Return the data below exactly, but only from the line containing "on the magnesium" through the line containing "thickness = 11.9", with both of those lines included.

▶ **Records contained in a dataset**
::::

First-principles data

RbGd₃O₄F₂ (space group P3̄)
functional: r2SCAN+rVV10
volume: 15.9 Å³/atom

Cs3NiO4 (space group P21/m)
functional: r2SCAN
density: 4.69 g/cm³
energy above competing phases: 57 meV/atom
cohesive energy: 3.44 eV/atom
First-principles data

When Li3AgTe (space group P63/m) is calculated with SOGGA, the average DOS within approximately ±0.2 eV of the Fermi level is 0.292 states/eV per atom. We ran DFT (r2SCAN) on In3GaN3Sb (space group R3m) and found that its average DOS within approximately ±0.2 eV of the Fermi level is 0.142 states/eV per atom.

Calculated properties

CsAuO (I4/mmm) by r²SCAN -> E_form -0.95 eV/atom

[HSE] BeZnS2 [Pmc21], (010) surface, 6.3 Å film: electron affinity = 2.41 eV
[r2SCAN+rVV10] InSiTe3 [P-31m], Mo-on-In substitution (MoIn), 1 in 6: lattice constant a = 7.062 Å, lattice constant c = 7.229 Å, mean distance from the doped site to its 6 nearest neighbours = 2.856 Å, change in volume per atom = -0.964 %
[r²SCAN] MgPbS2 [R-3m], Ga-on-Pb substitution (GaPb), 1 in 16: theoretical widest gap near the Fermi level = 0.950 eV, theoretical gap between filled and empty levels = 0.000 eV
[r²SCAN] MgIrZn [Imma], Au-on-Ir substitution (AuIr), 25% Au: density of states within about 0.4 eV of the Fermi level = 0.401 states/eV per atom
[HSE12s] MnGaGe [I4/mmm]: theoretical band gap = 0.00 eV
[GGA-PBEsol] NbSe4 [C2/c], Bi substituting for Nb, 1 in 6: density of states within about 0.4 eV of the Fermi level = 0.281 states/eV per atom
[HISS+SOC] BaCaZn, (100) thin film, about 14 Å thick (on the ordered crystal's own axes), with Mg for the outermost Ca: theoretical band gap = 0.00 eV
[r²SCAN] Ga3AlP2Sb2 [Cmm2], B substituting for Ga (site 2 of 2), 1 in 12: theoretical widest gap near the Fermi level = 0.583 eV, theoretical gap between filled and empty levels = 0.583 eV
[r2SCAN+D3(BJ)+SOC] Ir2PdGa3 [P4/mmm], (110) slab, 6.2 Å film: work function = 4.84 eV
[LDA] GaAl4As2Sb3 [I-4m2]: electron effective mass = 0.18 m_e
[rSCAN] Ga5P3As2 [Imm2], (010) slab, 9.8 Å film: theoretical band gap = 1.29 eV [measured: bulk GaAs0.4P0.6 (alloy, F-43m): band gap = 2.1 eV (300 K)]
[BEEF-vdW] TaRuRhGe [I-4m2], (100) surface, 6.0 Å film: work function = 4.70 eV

::::

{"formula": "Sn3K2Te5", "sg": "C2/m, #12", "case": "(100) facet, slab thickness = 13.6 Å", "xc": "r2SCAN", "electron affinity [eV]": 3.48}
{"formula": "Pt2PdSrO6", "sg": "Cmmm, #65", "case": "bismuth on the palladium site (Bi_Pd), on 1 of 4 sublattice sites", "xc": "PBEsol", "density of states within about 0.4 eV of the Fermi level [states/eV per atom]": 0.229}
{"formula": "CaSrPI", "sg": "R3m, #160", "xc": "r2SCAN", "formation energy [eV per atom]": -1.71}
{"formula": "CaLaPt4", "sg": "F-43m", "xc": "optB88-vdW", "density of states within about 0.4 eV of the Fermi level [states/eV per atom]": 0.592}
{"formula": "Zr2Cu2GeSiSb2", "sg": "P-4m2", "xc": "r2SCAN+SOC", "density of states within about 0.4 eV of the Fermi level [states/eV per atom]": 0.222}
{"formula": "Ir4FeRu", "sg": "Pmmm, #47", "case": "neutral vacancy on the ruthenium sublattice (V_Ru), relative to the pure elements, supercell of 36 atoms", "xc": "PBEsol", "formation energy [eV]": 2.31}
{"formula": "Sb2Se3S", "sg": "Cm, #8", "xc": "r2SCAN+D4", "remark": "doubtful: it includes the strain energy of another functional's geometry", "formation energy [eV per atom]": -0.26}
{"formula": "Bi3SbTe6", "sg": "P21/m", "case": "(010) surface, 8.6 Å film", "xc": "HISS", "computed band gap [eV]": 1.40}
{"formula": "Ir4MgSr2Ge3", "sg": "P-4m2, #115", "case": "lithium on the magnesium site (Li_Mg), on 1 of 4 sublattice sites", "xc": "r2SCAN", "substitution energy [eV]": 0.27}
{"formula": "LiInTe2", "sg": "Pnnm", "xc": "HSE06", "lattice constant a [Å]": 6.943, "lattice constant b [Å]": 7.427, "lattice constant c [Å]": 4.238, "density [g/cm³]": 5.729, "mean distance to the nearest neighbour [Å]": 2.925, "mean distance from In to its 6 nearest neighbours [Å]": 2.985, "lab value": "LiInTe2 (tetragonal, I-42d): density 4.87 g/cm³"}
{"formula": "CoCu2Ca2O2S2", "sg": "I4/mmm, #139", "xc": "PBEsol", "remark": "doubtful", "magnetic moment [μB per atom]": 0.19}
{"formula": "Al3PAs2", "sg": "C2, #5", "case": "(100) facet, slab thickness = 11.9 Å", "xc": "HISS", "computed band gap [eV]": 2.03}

::::

▶ **EXPECTED OUTPUT**
{"formula": "Ir4MgSr2Ge3", "sg": "P-4m2, #115", "case": "lithium on the magnesium site (Li_Mg), on 1 of 4 sublattice sites", "xc": "r2SCAN", "substitution energy [eV]": 0.27}
{"formula": "LiInTe2", "sg": "Pnnm", "xc": "HSE06", "lattice constant a [Å]": 6.943, "lattice constant b [Å]": 7.427, "lattice constant c [Å]": 4.238, "density [g/cm³]": 5.729, "mean distance to the nearest neighbour [Å]": 2.925, "mean distance from In to its 6 nearest neighbours [Å]": 2.985, "lab value": "LiInTe2 (tetragonal, I-42d): density 4.87 g/cm³"}
{"formula": "CoCu2Ca2O2S2", "sg": "I4/mmm, #139", "xc": "PBEsol", "remark": "doubtful", "magnetic moment [μB per atom]": 0.19}
{"formula": "Al3PAs2", "sg": "C2, #5", "case": "(100) facet, slab thickness = 11.9 Å", "xc": "HISS", "computed band gap [eV]": 2.03}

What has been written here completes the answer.